What to work on: According to the passage on construction and inequality in Seattle, how large is the tax credit that Boeing enjoys from the state of Washington?

By JOHN BURBANK
(Aug. 25, 2016) — If you work in downtown Seattle, you can’t ignore the construction.
Eight years ago construction ground to a halt, with big pits filling up with rain water. Now every street seems to be an obstacle course, as front loaders run amok and traffic cops try to sort out construction from commuting. But we shouldn’t get self-satisfied about this boom, because as you walk by every new construction project you will also walk by dozens of homeless people, people who weren’t there eight years ago, either.
This is the tale of at least two cities, one humming with Amazonian energy and money, transforming Seattle and how all Americans and for that matter, people all over the world, buy all kinds of stuff. Another is the people completely left out, through bad choices, or hard luck, or official welfare policy that kicks families in need off of public assistance, or unemployment, or drug abuse and alcohol addiction, or mental illness or post-traumatic stress after coming home from America’s imperial adventure in Iraq.
Another city is composed of working-class people trying to make ends meet on minimum wages, while paying rent, and coming up with their share of health care premiums and out-of-pocket costs, and child care expenses. They are joined by the upper middle class, people who are either saddled with huge student debt and out-sized mortgages, or pay exorbitant rent, and watch a quarter of their household income melt away every month to pay for their kids’ child care, while they are doing what our society believes is best: work.
You can see another group of workers on your way to Seattle, heading to work at Boeing, hanging onto good jobs which seem more and more precarious, as Boeing downsizes employment while enjoying a $6 billion tax credit from the state of Washington.

Records:
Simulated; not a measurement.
{"formula": "Sr2RuN3", "space_group": "C2/c", "property": "electric field gradients and quadrupole couplings", "method": {"name": "r²SCAN", "program": "dft", "known_error": "In our tests on 74 crystals, 83 quadrupole couplings of various elements lay typically 10% from the measured ones, and within 25% four times in five, though small ones can be far off."}, "notes": ["The gradients are for atoms at rest. Vzz is the tensor's principal value of largest size. A coupling is the size of eQVzz/h, for the isotope's tabulated quadrupole moment Q (Stone, IAEA, INDC(NDS)-0833, 2021). A site's number counts its element's sites in the structure's order."], "caution": "Some of these results are doubtful; see the notes after them.", "values": {"sites": {"Sr1": {"Vzz_1e21_V_per_m2": -2.2, "asymmetry": 0.19, "isotope": "87Sr", "quadrupole_coupling_size_MHz": 16.2, "highest_NQR_line_MHz": 2.69}, "Sr2": {"Vzz_1e21_V_per_m2": -3.99, "asymmetry": 0.77, "isotope": "87Sr", "quadrupole_coupling_size_MHz": 29.4, "highest_NQR_line_MHz": 4.66}, "Ru": {"Vzz_1e21_V_per_m2": 9.44, "asymmetry": 0.7, "isotope": "101Ru", "quadrupole_coupling_size_MHz": 105, "highest_NQR_line_MHz": 29.2}, "N1": {"Vzz_1e21_V_per_m2": 2.13, "asymmetry": 0.55, "Vzz_axis": "at 19° to its shortest bond (to Ru)", "isotope": "14N", "quadrupole_coupling_size_MHz": 1.05, "highest_NQR_line_MHz": 0.935}, "N2": {"Vzz_1e21_V_per_m2": -2.85, "asymmetry": 0.02, "Vzz_axis": "at 84° to its shortest bond (to Ru)", "isotope": "14N", "quadrupole_coupling_size_MHz": 1.41, "highest_NQR_line_MHz": 1.06}, "N3": {"Vzz_1e21_V_per_m2": -2.39, "asymmetry": 0.55, "Vzz_axis": "at 66° to its shortest bond (to Ru)", "isotope": "14N", "quadrupole_coupling_size_MHz": 1.18, "highest_NQR_line_MHz": 1.05}, "N4": {"Vzz_1e21_V_per_m2": -2.93, "asymmetry": 0.68, "Vzz_axis": "at 88° to its shortest bond (to Ru)", "isotope": "14N", "quadrupole_coupling_size_MHz": 1.45, "highest_NQR_line_MHz": 1.33}}}, "structure": {"cell": {"a": 5.525, "b": 11.149, "c": 12.483, "beta": 94.31}, "sites": [["Sr", "8f", 0.2207, 0.2018, 0.3571], ["Sr", "8f", 0.238, 0.1072, 0.9258], ["Ru", "8f", 0.2303, 0.4965, 0.8322], ["N", "4e", 0, 0.0022, 0.25], ["N", "4e", 0, 0.3972, 0.25], ["N", "8f", 0.1982, 0.3376, 0.8685], ["N", "8f", 0.2501, 0.0948, 0.5439]], "relaxed_in": "r²SCAN", "starting_structure": "a calculated one from the Materials Project"}, "ground_state": {"method": "r²SCAN", "program": "dft", "energy_above_hull_meV_per_atom": 56, "magnetic_order": "none"}, "notes_on_the_results": {"notes": ["By Löwdin's projections, N2's p orbital along the axis of Vzz holds 1.44 electrons, and the two across it 1.30 each on average; N3's p orbital along the axis of Vzz holds 1.43 electrons, and the two across it 1.31 each on average; N4's p orbital along the axis of Vzz holds 1.45 electrons, and the two across it 1.31 each on average. These counts move charge from anions to cations, so they compare only between sites with like neighbours, and to about 0.03 electron. In our tests an imbalance of under 0.2 electron followed the gradient poorly.", "At Sr1, Sr2 and Ru, a coarser mesh of k-points may change the gradient by up to a quarter, or by 0.04 × 10²¹ V/m² where it is small."]}, "run_times": {"this_property": ["r²SCAN single point with electric field gradients, 2 runs (24 atoms): 14 s (240 k-points) and 28 s (576 k-points) on 16 vCPUs (AMD EPYC).", "r²SCAN single point (24 atoms, 240 k-points): 37 s on 16 vCPUs (AMD EPYC).", "Together these used 21 vCPU-minutes."]}}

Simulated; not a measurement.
{"formula": "Nb2Ir2SnGe", "space_group": "Pm", "property": "band gap", "method": {"name": "HSE06, without phonons or spin–orbit coupling, but for the values that name the coupling", "program": "dft", "known_error": "In our tests on nine compounds of Pd, Pt or Ir without moments, none an oxide, fluoride or chloride, HSE06 missed the measured gap by 0.3 eV on average, either way."}, "notes": ["In our tests on eight semiconductors of Ru or Ir, HSE06's gaps were 0.3 eV wider than measured on average, and r²SCAN's were the nearer in six.", "The change that spin–orbit coupling makes to the gap is from HSE06 made self-consistent with it.", "Coordinates of k are in the reciprocal axes of the conventional cell."], "values": {"band_gap_eV": 1.22, "gap_type": "indirect", "valence_top_at": "zone-boundary point k = (0.5, 0.5, −0.5)", "conduction_bottom_at": "zone-boundary point k = (0, 0.5, 0)", "least_direct_gap_eV": 1.55, "least_direct_gap_at": "Γ", "band_gap_with_spin_orbit_eV": 1.2, "least_direct_gap_with_spin_orbit_eV": 1.48}, "structure": {"cell": {"a": 10.559, "b": 4.308, "c": 10.571, "beta": 109.48}, "sites": [["Nb", "1a", 0, 0, 0], ["Nb", "1a", 0.2442, 0, 0.752], ["Nb", "1a", 0.4945, 0, 0.4897], ["Nb", "1a", 0.7496, 0, 0.2473], ["Nb", "1b", 0.1217, 0.5, 0.3664], ["Nb", "1b", 0.37, 0.5, 0.1227], ["Nb", "1b", 0.6263, 0.5, 0.8763], ["Nb", "1b", 0.8697, 0.5, 0.6218], ["Ir", "1a", 0.2433, 0, 0.9992], ["Ir", "1a", 0.4975, 0, 0.7479], ["Ir", "1a", 0.7404, 0, 0.4909], ["Ir", "1a", 0.9997, 0, 0.2433], ["Ir", "1b", 0.1199, 0.5, 0.6294], ["Ir", "1b", 0.3699, 0.5, 0.3643], ["Ir", "1b", 0.6293, 0.5, 0.1282], ["Ir", "1b", 0.878, 0.5, 0.8781], ["Sn", "1a", 0.4976, 0, 0.9995], ["Sn", "1a", 0.7478, 0, 0.7469], ["Sn", "1a", 0.9971, 0, 0.4964], ["Sn", "1b", 0.3703, 0.5, 0.6204], ["Ge", "1a", 0.247, 0, 0.2459], ["Ge", "1b", 0.1215, 0.5, 0.8748], ["Ge", "1b", 0.6215, 0.5, 0.37], ["Ge", "1b", 0.8742, 0.5, 0.1228]], "relaxed_in": "r²SCAN", "starting_structure": "a calculated one from the Open Quantum Materials Database"}, "ground_state": {"method": "r²SCAN", "program": "dft", "energy_above_hull_meV_per_atom": 16, "band_gap_eV": 0.79, "band_gap_with_spin_orbit_eV": 0.77, "magnetic_order": "none"}, "run_times": {"this_property": ["HSE06 single point with band energies (24 atoms, 48 k-points, bands at 7 k-points): 1.7 min on 32 vCPUs (AMD EPYC).", "HSE06 single point with band energies (24 atoms, 12 k-points, bands at 1 k-point): 35 s on 16 vCPUs (AMD EPYC).", "HSE06+SOC single point with band energies (24 atoms, 12 k-points, bands at 1 k-point): 3.2 min on 32 vCPUs (AMD EPYC).", "Together these used 2.8 vCPU-hours."]}}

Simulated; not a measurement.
{"formula": "Ra3Fe2O6", "space_group": "I4/mmm", "property": "effective masses", "method": {"name": "r²SCAN+U without spin–orbit coupling or phonons, as the bare bands' conductivity masses, averaged over each edge's carriers at 300 K", "program": "The DFT code and BoltzTraP2 26.3.1", "known_error": "We have no test on magnets, whose masses depend strongly on the functional and the U."}, "notes": ["A carrier's mass is the harmonic mean over directions.", "The distance to the next band is the least at one k-point, among the states within 0.1 eV of the edge.", "The moments are held in their order, which a real crystal may have lost at 300 K. Another order, even of nearly the same energy, can halve or double a heavy mass.", "Values are capped at 50 mₑ. A heavier mass is only rough, and the interpolation's noise can make it far too light.", "These masses can depend strongly on the U, and with the same U two codes differed by a quarter in one of our tests. Real carriers in such a crystal may hop as small polarons, which are left out.", "The remaining notes are on the crystal's structure and ground state.", "Nearly all the compounds of Ra from which the hull is built are copies of like elements' compounds, so a missing competing phase is likelier than usual.", "In our tests on oxides, the gap in r²SCAN with a U missed measured ones by 0.5 eV on average, and was about as often too wide as too narrow.", "r²SCAN+U can choose the wrong magnetic order, or give one to a crystal that really has none."], "caution": "Some of these results are doubtful; see the notes after them.", "values": {"electron_mass_mₑ": 1.2, "electron_masses_by_direction_mₑ": {"in the ab plane": 0.97, "along c": 2.1}, "electron_density_of_states_mass_mₑ": 1.2, "effective_density_of_conduction_states_at_300_K_per_cm3": 3.2e+19, "distance_to_the_next_conduction_band_of_its_spin_eV": 0.61, "hole_mass_mₑ": 1.7, "hole_masses_by_direction_mₑ": {"in the ab plane": 1.1, "along c": "over 50"}, "hole_density_of_states_mass_mₑ": 8.9, "effective_density_of_valence_states_at_300_K_per_cm3": 6.6e+20, "distance_to_the_next_valence_band_of_its_spin_eV": 0.0}, "structure": {"cell": {"a": 4.061, "c": 22.281}, "sites": [["Ra", "2a", 0, 0, 0], ["Ra", "4e", 0, 0, 0.1809], ["Fe", "4e", 0, 0, 0.3962], ["O", "4e", 0, 0, 0.3116], ["O", "8g", 0, 0.5, 0.0881]], "relaxed_in": "r²SCAN+U (U = 2.5 eV on Fe)", "starting_structure": "a guess, made by putting other elements into another crystal's structure, with its cell estimated from like compounds, by learned potentials and a fit to DFT's volumes"}, "ground_state": {"method": "r²SCAN+U", "program": "dft", "energy_above_hull_meV_per_atom": 0, "magnetic_order": "antiferromagnetic"}, "notes_on_the_results": {"notes": ["Holes: 1.15 mₑ in the ab plane and over 1000 along c, with a harmonic mean of 1.72. Their density-of-states mass, with all bands and valleys, is 8.87 mₑ. Two bands of one spin meet at the edge, to within 5 meV.", "HSE06 puts a band edge in another valley, so the masses may differ from these.", "The magnetic cell is twice as large as the crystal's primitive cell. That folds the bands, so the next band can be the same one, brought from another wavevector."]}, "run_times": {"this_property": ["r²SCAN+U single point with band energies, 6 runs (22 atoms, 100 k-points, spin-polarised): from 33 s (bands at 1 k-point) to 5.2 min (bands at 320 k-points) on 16 vCPUs (Intel Xeon), summing to 18 min.", "BoltzTraP2, band interpolation and Boltzmann transport (22 atoms, 14 bands, 459 irreducible k-points): 4 s on 4 vCPUs (AMD EPYC).", "Together these used 4.8 vCPU-hours."]}}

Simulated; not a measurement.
{"formula": "Co4Ga3Sn", "space_group": "R-3m", "property": "magnetic ground state among collinear orders", "method": {"name": "r²SCAN", "program": "dft", "known_error": "On metals of V to Ni other than oxides and halides in our tests, it told rightly whether a magnet has a net moment or is an antiferromagnet in 82 of 96, made strong magnets' net moments 14% too large on average, and gave moments to 13 of 22 that have no magnetic order. Its competing phases and elements may have used one too. Put on one zero, their energies agreed within 0.13 meV per atom in nine of ten, but about one magnetic run in fifty ended in another state."}, "notes": ["The moments are spins alone, and a site's is that within a sphere whose radius is about 0.4 of its atom's shortest bond.", "A label such as Co1 counts that element's sites, in the structure's order.", "The values with spin–orbit coupling rest on a further run, with no atom moved and the spins started along c. All the others leave it out.", "r²SCAN puts the magnetic metals Cr, Fe and Co too low in energy beside many of their compounds, so one that has been made can seem unstable, most of all where that element is among its competing phases. r²SCAN puts grey tin, the reference for Sn, about 0.1 eV per atom too far below white tin, the metal (against the real difference in Mehl et al., arXiv:2010.07168). So a metal's formation energy can be about 0.1 eV too high for each Sn atom, as our fit to measured intermetallics also finds, with a wide scatter. That changes its energy above the hull only where elemental Sn is a competing phase.", "Plain r²SCAN's moments in the antiferromagnetic metals that we tested were about right where the measured ones are large, but 1 to 2 μB too high where those are about 2 μB or less. Plain r²SCAN also gives moments, small or large, to many metals that have no magnetic order."], "caution": "Some of these results are doubtful; see the notes after them.", "values": {"magnetic_order": "antiferromagnetic", "kind_of_order_is_decided_in_this_method": false, "net_moment_μB_per_formula_unit": 0.0, "site_moments_μB": {"Co1": [0.99, -0.99], "Co2": [0.74, -0.74]}, "with_spin_orbit": {"sizes_of_spin_moments_μB": {"Co": {"from": 0.73, "to": 0.98}}}, "without_it_on_the_same_k_points": {"sizes_of_spin_moments_μB": {"Co": {"from": 0.74, "to": 0.98}}}, "list_of_orders": [{"order": "the ground state's order (spins opposed in all of the Co2–Co2 pairs at 2.89 Å, none of the Co1–Co2 pairs at 2.90 Å and none of the Co1–Co1 pairs at 3.03 Å)", "energy_meV_per_magnetic_atom": -0.6}, {"order": "parallel spins", "energy_meV_per_magnetic_atom": 0}, {"order": "spins opposed in 1/3 of the Co2–Co2 pairs at 2.89 Å, 1/3 of the Co1–Co2 pairs at 2.90 Å and 1/3 of the Co1–Co1 pairs at 3.03 Å", "energy_meV_per_magnetic_atom": 9.1}]}, "structure": {"cell": {"a": 4.119, "c": 20.573}, "sites": [["Co", "6c", 0, 0, 0.1196], ["Co", "6c", 0, 0, 0.3725], ["Ga", "3a", 0, 0, 0], ["Ga", "6c", 0, 0, 0.2536], ["Sn", "3b", 0, 0, 0.5]], "relaxed_in": "r²SCAN", "starting_structure": "a calculated one from the Alexandria database"}, "ground_state": {"method": "r²SCAN", "program": "dft", "energy_above_hull_meV_per_atom": 96}, "notes_on_the_results": {"notes": ["By their coarse meshes of k-points, the list's energies can be several meV off.", "The magnetic order is undecided, since the lowest states are too close to rank with confidence. One of them has a net moment of 2.4 μB per formula unit, and the values are for another. Spins are opposed in all of the Co2–Co2 pairs at 2.87 Å and in none of the Co1–Co2 pairs at 2.90 Å.", "This is the lowest state found from 19 collinear starts. The list's distances and energies, per Co, are from rougher runs with fewer k-points, on the structure relaxed from parallel spins. With the two compared states relaxed and with the full k-points, this state lies 3.9 meV per Co below parallel spins. The list leaves out further states, from +31 up."]}}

Task output: $6 billion.